We concur in the majority opinion in so far as it holds that the owner of an upper estate may not drain a land-locked basin on his land to a like basin on the lower estate and thus relieve the upper estate of a burden at the expense of the lower estate. However, we do not agree with the majority opinion in so far as it holds that the court erred in failing to restrain the maintenance of the highway ditches. It is our opinion that the plaintiffs have an action at law to recover for any damage they have sustained. The construction of this highway was performed by the county, an agency of the state, acting in a sovereign capacity and it could have exercised its power of eminent domain in the taking or damaging of plaintiffs' property. However, when a public work is completed by a county without the exercise of the power of eminent domain the obligation to compensate for the damage occasioned by such work is not terminated by its completion and any person whose property is taken or damaged thereby may recover compensation for the property thus taken or damaged. Mayer v. Studer Manion Co., 66 N.D. 190, 262 N.W. 925. In the case of Vesely v. Charles Mix County, 66 S.D. 570, 287 N.W. 51, the cause of action sought to be stated by plaintiff was based upon negligence and not for the taking or damaging of private property without compensation and it is clear, therefore, that this case has no application to the present facts.
The facts in the instant case disclose that the highway and the drainage incident thereto had been constructed in 1930. It was not until 1944 that plaintiffs brought this action for an injunction. The drainage was for the improvement of the highway and there was no negligence or bad faith on the part of the highway officers in construction. Less than 8 acres of the 50 acre lake, into which the water from the highway construction drains, is located on the land of these plaintiffs. The larger portion of this lake is on land owned by the brother of these plaintiffs who consented to the drainage of this highway and the topography of the land is such that any excess water in the lake tends to spread over the brother's land and not over the land of these plaintiffs. The year 1944, when this action was started, was a year of excessive rainfall. Residents of the community testified that long before this highway was built this lake was full in wet years and that they fished and shot ducks from the lake. The entire testimony fairly establishes that plaintiffs' damage, if any, is trivial. The trial court found: "* * * the damages, if any, suffered by plaintiffs, or either of them, were caused by excessive rainfall, and said damages, if any, are trifling as compared to the benefit received by the community through the construction of said highway grade and ditches; that such highway grade and ditches were constructed by proper governmental authority and remained so for many years as constructed without objection from plaintiffs; * * *."
This court said in the case of Thompson v. Andrews, 39 S.D. 477, 165 N.W. 9, 13: "It might well happen that one might have a right to restrain another from emptying onto his land through an artificial ditch waters stored in a reservoir, and yet have no equitable ground for an injunction requiring the closing of the ditch after such waters were so discharged."

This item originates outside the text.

Ta4InSnC2 (P-6m2) by r2SCAN → plasma frequency ω_p 4.90 eV, RMS Fermi velocity 6.05 ×10⁵ m/s, figure of merit ρ_0λ 13.6 ×10⁻¹⁶ Ω m², minimum plasma frequency 2.03 eV, largest principal plasma frequency 5.82 eV, ρ_0λ along the best axis 9.80 ×10⁻¹⁶ Ω m²
C9H7FN2O (P2_12_12_1) by r²SCAN+rVV10 → electron effective mass 11.00 m_0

In the case of Parsons v. City of Sioux Falls, 65 S.D. 145, 272 N.W. 288, this court held that injunction does not issue as a matter of course where property is taken or damaged for a public purpose without first paying compensation for the property thus taken or damaged but the granting or refusal of the injunction rests in the sound discretion of the court under the facts of each particular case. It was pointed out in that case that a public interest was there involved which greatly exceeded the private or personal loss or inconvenience resulting to the plaintiffs should the injunction not issue. So, in this case, not only is the alleged damage to the plaintiffs trivial when standing alone, but as found by the trial court "it is trifling as compared to the benefit received by the community through the construction of said highway grade and ditches".
For the reasons given above and under all the facts and circumstances disclosed by this record, it is our opinion that the trial court did not abuse its discretion in refusing to grant the injunction.